Required work
Reproduce exactly the lines below from the one containing "Within r2SCAN meta-GGA, Nb4FeCu" through the one containing "wurtzite AlN in", including both, and nothing else.

Segment Start: The records

At the EAM (force field) level, Cu2CoPt (space group #160) (remark: without LO-TO splitting) shows an ω_max(Γ) of 273 cm⁻¹. At the PBEsol level, RuCo (space group P3m1) (+1.6% uniaxial strain along [0001]) shows an average transverse strain of -0.345 %. At the PBEsol level, InSc4N5 (space group #87) (ε_biax = +2% in the (001) plane, all other strains zero) shows a total energy per atom referenced to zero strain of 12.85 meV/atom and a mean in-plane stress σ_∥ (positive = tensile) of 8.614 GPa. According to PBE+D3(BJ), a sheet of In2AlGaSe2Te2 (remark: doubtful) has a VBM depth below vacuum of 5.61 eV. At the WC level, GeTiN2 (space group #166) (at a pressure of 15 GPa) (remark: doubtful) shows a mean density of states in a window of roughly ±0.2 eV centred on E_F of 0.207 states/eV per atom. According to rev-vdW-DF2, SnMoTe4 (space group #187) has a density of 7.168 g/cc, a mean nearest-neighbour distance of 2.918 Å, a lattice parameter a of 3.610 Å, a unit-cell edge length c of 14.88 Å and an avg. NN distance at the Sn site (6 neighbors) of 3.090 Å. According to PBE, Al3GaZn2O8 (space group #166) has a directional harmonic mean hole mass ⟨1/m_h*⟩⁻¹ of 0.793 m0. At the PBEsol level, Ga5In3N8 (space group #6) shows a CBM effective mass of 0.10 m0. At the PBE level, Cu3NaO2 (space group #166) shows a directional harmonic mean hole mass ⟨1/m_h*⟩⁻¹ of 0.832 m0. According to PET-OMAD-S+D3(BJ) (machine-learned potential), scheelite-type calcium selenate has a softest optical mode frequency at q = 0 (negative if unstable) of 146.1 cm⁻¹. Experimentally, ZrO2 (baddeleyite, P21/c) has a formation enthalpy of -258.2 kcal/mol, or -3.732 eV/atom. According to LDA, cubic zirconium oxide (space group #225) (remark: doubtful: it includes the strain energy of another functional's geometry) has an E_f of -3.80 eV atom⁻¹. According to PBE+D3(BJ), SbSBr (space group Pnma) (+1% biaxial strain in the (010) plane) has a directional harmonic mean hole mass ⟨1/m_h*⟩⁻¹ of 0.751 m0, a total energy per atom referenced to zero strain of 0.550 meV/atom and a mean in-plane stress σ_∥ (positive = tensile) of 0.388 GPa.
Simulation summary

tetragonal ordered NiPdGe₀.₅Si₀.₅ in No. 123 (2 + 2 superlattice) was studied in r2SCAN meta-GGA, where its mass density equals 8.345 g cm⁻³, its average nearest-neighbor distance ⟨d_NN⟩ equals 2.373 Å, its a-axis lattice constant equals 3.976 Å, its cell length c equals 10.85 Å, its average distance from Ni to its 9 nearest neighbors equals 2.554 Å and its average distance from Pd to its 9 nearest neighbors equals 2.666 Å.

Within optB88-vdW, orthorhombic Li₂GeTe₃ in No. 44 (remark: doubtful: it includes the strain energy of another functional's geometry) is found to have a ΔE_f of -0.57 eV/atom.

Within r2SCAN meta-GGA, tetragonal Hf₂Ge in No. 140 is found to have an atomic volume of 19.1 Å3/atom.

anatase-type SnO2 in I41/amd was studied in DFT-LDA, where its atomic volume equals 13.2 Å3/atom. Experiment gives SnO2 (P42/mnm) a volume of 11.92 Å³/atom (diffraction).

Within DFT-LDA, hexagonal InScK₂O₄ in No. 187 (2 + 2 superlattice) is found to have a m_h* (harmonic average over directions) of 1.219 mₑ.

tetragonal ordered Ta₀.₅Nb₀.₅Mo₃ in No. 123 (1 + 1 superlattice) was studied in DFT (PBEsol), where its ΔE_f equals -0.10 eV/atom.

Within r2SCAN meta-GGA, Nb4FeCu in P4/mbm (2 + 2 superlattice) is found to have an atomic volume of 15.7 Å3/atom.

FeNiCo6Al4 in Pmmm (1 + 1 superlattice) was studied in r2SCAN-L, where its magnetization M equals 0.64 Bohr magnetons per atom.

Compound, Space group, Theory, Alloy formation enthalpy from the I-42m parent compounds Ag2ZnGeSe4 and Cu2ZnGeSe4 [meV per atom]
CuAg3Zn2Ge2Se8, C2, GGA-PBEsol, 5.937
polar orthorhombic HfO₂ (space group Pca2_1) with 6.25% of the cations replaced by Sc and 3.12% of the anions replaced by F, no applied stress, random alloy modelled by one Hf₃₀Sc₂O₆₂F₂ SQS, single-domain, axis convention: 1 the longest axis, 3 parallel to P on the fluorite-referenced branch by DFT-r2SCAN (remark: not checked against measurements) => C11 380 GPa, C22 406 GPa, C33 404 GPa, C23 131 GPa, C13 107 GPa, C12 143 GPa
wurtzite AlN in which Zn replaces 12.5% of the cations and 4.17% of the N sites are left vacant for charge compensation, single-domain, fully relaxed Al₄₂Zn₆N₄₆ supercell, one special quasi-random structure by DFT (LDA) (remark: not checked against measurements) => C11 337 GPa, C12 130 GPa, C13 105 GPa, C33 323 GPa, C44 96 GPa
wurtzite Al0.75Sc0.25N with Zn on 8.33% of the cation sites and Zr on 8.33% of the cation sites, stress-free, one quasi-random Al28Sc12Zr4Zn4N48 cell, single domain by DFT-HSE06 (remark: not checked against measurements) => C11 298 GPa, C12 145 GPa, C13 132 GPa, C33 203 GPa, C44 96 GPa
(Ca, Ti)-codoped w-AlN with Ca on 8.33% and Ti on 8.33% of cation sites, (0001) thin film under 0% biaxial strain, one quasirandom Al₄₀Ca₄Ti₄N₄₈ supercell, monodomain state by DFT-PBEsol (remark: not checked against measurements) => C11 316 GPa, C12 136 GPa, C13 116 GPa, C33 272 GPa, C44 94 GPa
wurtzite-structure AlN with 8.33% of its cation sites occupied by Gd, (0001) thin film under -1% biaxial strain, one quasirandom Al₄₄Gd₄N₄₈ supercell, monodomain state by r²SCAN+rVV10 (remark: not checked against measurements) => C11 369 GPa, C12 152 GPa, C13 118 GPa, C33 357 GPa, C44 102 GPa
o-ZrO₂ (Pca2₁, polar), (011) film, +3% biaxial strain, single domain, axis 1 = long axis, axis 3 ∥ P (fluorite reference) by r²SCAN+rVV10 (remark: not checked against measurements) => C11 191 GPa, C22 334 GPa, C33 341 GPa, C23 99 GPa, C13 37 GPa, C12 63 GPa
wurtzite AlN with Ca on 8.33% of the cation sites and Zr on 8.33% of the cation sites, (0001) film at +2% biaxial strain, one quasi-random Al40Ca4Zr4N48 cell, single domain by r²SCAN+rVV10 (remark: not checked against measurements) => C11 303 GPa, C12 119 GPa, C13 112 GPa, C33 243 GPa, C44 109 GPa
polar orthorhombic (Pca21) Hf0.5Zr0.5O2 with Y on 3.12% of the cation sites and H on 1.56% of the anion sites, stress-free, one quasi-random Zr16Hf15YO63H cell, single domain, axis 1 the long one and 3 along the polarization as counted from fluorite by DFT-r2SCAN (remark: not checked against measurements) => C11 364 GPa, C22 396 GPa, C33 390 GPa, C23 129 GPa, C13 107 GPa, C12 140 GPa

Segment End: The records

Problem solution
Within r2SCAN meta-GGA, Nb4FeCu in P4/mbm (2 + 2 superlattice) is found to have an atomic volume of 15.7 Å3/atom.

FeNiCo6Al4 in Pmmm (1 + 1 superlattice) was studied in r2SCAN-L, where its magnetization M equals 0.64 Bohr magnetons per atom.

Compound, Space group, Theory, Alloy formation enthalpy from the I-42m parent compounds Ag2ZnGeSe4 and Cu2ZnGeSe4 [meV per atom]
CuAg3Zn2Ge2Se8, C2, GGA-PBEsol, 5.937
polar orthorhombic HfO₂ (space group Pca2_1) with 6.25% of the cations replaced by Sc and 3.12% of the anions replaced by F, no applied stress, random alloy modelled by one Hf₃₀Sc₂O₆₂F₂ SQS, single-domain, axis convention: 1 the longest axis, 3 parallel to P on the fluorite-referenced branch by DFT-r2SCAN (remark: not checked against measurements) => C11 380 GPa, C22 406 GPa, C33 404 GPa, C23 131 GPa, C13 107 GPa, C12 143 GPa
wurtzite AlN in which Zn replaces 12.5% of the cations and 4.17% of the N sites are left vacant for charge compensation, single-domain, fully relaxed Al₄₂Zn₆N₄₆ supercell, one special quasi-random structure by DFT (LDA) (remark: not checked against measurements) => C11 337 GPa, C12 130 GPa, C13 105 GPa, C33 323 GPa, C44 96 GPa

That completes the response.